EXERCISE TEXT —
--------------------------------------------------

Employment Insurance (EI)

Decision Information

Decision Content



Reasons and decision

Introduction

[1] On December 30, 2015, the General Division (GD) of the Social Security Tribunal of Canada (Tribunal) dismissed the Applicant’s appeal from a reconsideration decision of the Canada Employment Insurance Commission (Commission). The Commission had decided to not allow the hours accumulated from the Applicant’s previous employment, which ended on May 28, 2014, because it was determined that he voluntarily left that employment without just cause. The claimant sought reconsideration of the Commission’s decision, and the Commission maintained its decision by letter dated April 9, 2015.

[2] A teleconference hearing was held by the GD on December 22, 2015. The GD decision was sent to the Applicant on December 31, 2015.

[3] The Applicant filed an application for leave to appeal (Application) with the Appeal Division (AD) of the Tribunal on January 28, 2016. The Application was filed within the 30 day limit.

Issue

[4] The AD of the Tribunal must decide if the appeal has a reasonable chance of success.

Submissions

[5] The Applicant submitted in support of the Application that there were errors of law and errors of mixed fact and law in the GD decision. In particular, the Applicant argued that the GD failed to give due and proper weight or consideration to all the circumstances in its determination that the Applicant voluntarily left his employment without just cause, gave disproportionate weight to second-hand evidence and failed to give proper weight to the testimony of the Applicant and the level of sophistication common amongst workers and labourers in the trade industry.

Law and analysis

[6] Subsection 52(1) of Department of Employment and Social Development (DESD) Act states that an appeal of a decision made under the Employment Insurance Act must be brought to the General Division of the Tribunal within 30 days after the day the decision is communicated to the Appellant.

--------------------------------------------------

YOUR OBJECTIVE — List every calendar date given in the Employment Insurance decision, in order of first appearance.

--------------------------------------------------

Crystal record: BaIn6Al2 (P4/mmm)

BaIn6Al2 was built from BaIn6Ga2 (P4/mmm) by replacing Ga by Al.

Structure relaxed by PBEsol in our DFT code. Relaxed separately: the hybrid HSE06 (our DFT code), the machine-learned potential MACE-MPA-0 and r2SCAN (our DFT code).

Computing times, on virtual CPUs of a shared AMD EPYC server
Method | k-points | One run
PBEsol (our DFT code) | 7×7×3 | 21 s on 1 CPU
r2SCAN (our DFT code) | 7×7×3 | 24 s on 1 CPU
MS-B86bl (VASP) | 7×7×3 | not given
HSE06 (our DFT code) | 7×7×3 | 36 s on 6 CPUs
MACE-MPA-0 | n/a | under 1 s on 1 CPU
One run is the wall time to compute the 9-atom cell from scratch, at fixed geometry with those k-points, plus any analysis of its bands, orbitals and charges, which differs between methods.

A machine-learned potential finds that this structure, once disturbed, distorts and gains at least 7 meV per atom. PBEsol: This metal's shear constants change too much with the k-mesh or smearing to give. HSE06 tends to make a metal's bands too wide and its moments too large, so a GGA is often nearer to measurement. The density of states is a broadened average over interpolated bands, and can be 20% or more from the value at the Fermi level itself.

data_BaIn6Al2
_symmetry_space_group_name_H-M 'P4/mmm'
_symmetry_Int_Tables_number 123
_cell_length_a 4.648
_cell_length_b 4.648
_cell_length_c 10.765
_cell_angle_alpha 90
_cell_angle_beta 90
_cell_angle_gamma 90
loop_
_atom_site_label
_atom_site_fract_x
_atom_site_fract_y
_atom_site_fract_z
Al1 0.5 0.5 0.1214
In1 0 0 0.5
In2 0.5 0.5 0.5
In3 0 0.5 0.2761
Ba1 0 0 0

At 0 K, MACE-MPA-0 finds no imaginary vibration in a supercell of 36 atoms.

Method | Formation energy (eV/atom) | Volume per atom (Å³) | Bulk modulus (GPa) | Density of states within 0.4 eV of E_F (states/eV per atom)
PBEsol | −0.106 | 25.84 | 43 | 0.52
HSE06 | −0.117 | 26.81 | 39 | 0.45
MACE-MPA-0 | −0.098 | 27.23 | 35 | n/a
r2SCAN | −0.130 | 26.66 | n/a | 0.50

It has no band gap in PBEsol, and the states at the Fermi level are mainly In p and In s. It has none in HSE06 either.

--------------------------------------------------

ANSWER SPACE — December 30, 2015; May 28, 2014; April 9, 2015; December 22, 2015; December 31, 2015; January 28, 2016